Exclude dates that lie outside of the Feed’s date range. If all dates lie outside the Feed’s date range, then return an empty DataFrame.

Notes

  • See the notes for compute_route_time_series_0()

  • Raise a ValueError if split_directions and no non-NaN direction ID values present

compute_screen_line_counts(screen_lines: gpd.GeoDataFrame, dates: list[str]) pd.DataFrame

Find all the Feed trips active on the given YYYYMMDD dates whose shapes intersect the given GeoDataFrame of screen lines, that is, of straight WGS84 LineStrings. Compute the intersection times and directions for each trip.

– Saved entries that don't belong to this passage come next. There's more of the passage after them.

DFT results

DFT-PBEsol predicts that ordered TaW$_{0.5}$Mo$_{0.5}$C$_2$ (P3m1, No. 156) (remark: without LO-TO splitting) has a highest zone-center phonon frequency of 732 cm⁻¹.
DFT-PBEsol gives Sc$_2$RhZn (Fm$\bar{3}$m, No. 225) (remark: without LO-TO splitting) a highest zone-center phonon frequency of 247 cm⁻¹.
PET-OMAD-S+D3(BJ) (machine-learned potential) gives Sr$_2$TeH$_2$ (I4/mmm, No. 139) (remark: without LO-TO splitting) a highest zone-center phonon frequency of 935 cm⁻¹.
DFT-PBEsol predicts that RbCrSe$_2$ (R$\bar{3}$m, No. 166) (remark: without LO-TO splitting) has a highest zone-center phonon frequency of 255 cm⁻¹.
MACE-MPA-0 (machine-learned potential) predicts that Sr$_2$CoTcO$_6$ (I4/m, No. 87) (remark: not the ground state; without LO-TO splitting) has a highest zone-center phonon frequency of 614 cm⁻¹.
PET-OMat-S (machine-learned potential) gives Fe$_5$NiAl$_6$ (Cmmm, No. 65) (remark: without LO-TO splitting) a highest zone-center phonon frequency of 379 cm⁻¹.
MACE-MPA-0 (machine-learned potential) predicts that Fe4Co3 (R-3m) (remark: without LO-TO splitting) has a highest zone-center phonon frequency of 258 cm⁻¹.
DFT (r2SCAN) predicts that BaSr$_4$Ca$_8$ (C2/m, No. 12) (remark: without LO-TO splitting) has a highest zone-center phonon frequency of 140 cm⁻¹.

Return a DataFrame with the columns

  • 'date'

  • 'trip_id'

  • 'route_id'

  • 'route_short_name'

  • 'shape_id': shape ID of the trip

  • 'screen_line_id': ID of the screen line as specified in screen_lines or as assigned after the fact.

  • 'crossing_distance': distance (in the feed’s distance units) along the trip shape of the screen line intersection 'crossing_time': time that the trip’s vehicle crosses the scren line; one trip could cross multiple times

  • 'crossing_direction': 1 or -1; 1 indicates trip travel from the left side to the right side of the screen line; -1 indicates trip travel in the opposite direction

Notes:

  • Assume the Feed’s stop times DataFrame has an accurate shape_dist_traveled column.

  • Assume that trips travel in the same direction as their shapes, an assumption that is part of the GTFS.

  • Assume that the screen line is straight and simple.

  • Probably does not give correct results for trips with self-intersecting shapes.

  • The algorithm works as follows

    1. Find the trip shapes that intersect the screen lines.

    2. For each such shape and screen line, compute the intersection points, the distance of the point along the shape, and the orientation of the screen line relative to the shape.

    3. For each given date, restrict to trips active on the date and interpolate a stop time for the intersection point using the shape_dist_traveled column.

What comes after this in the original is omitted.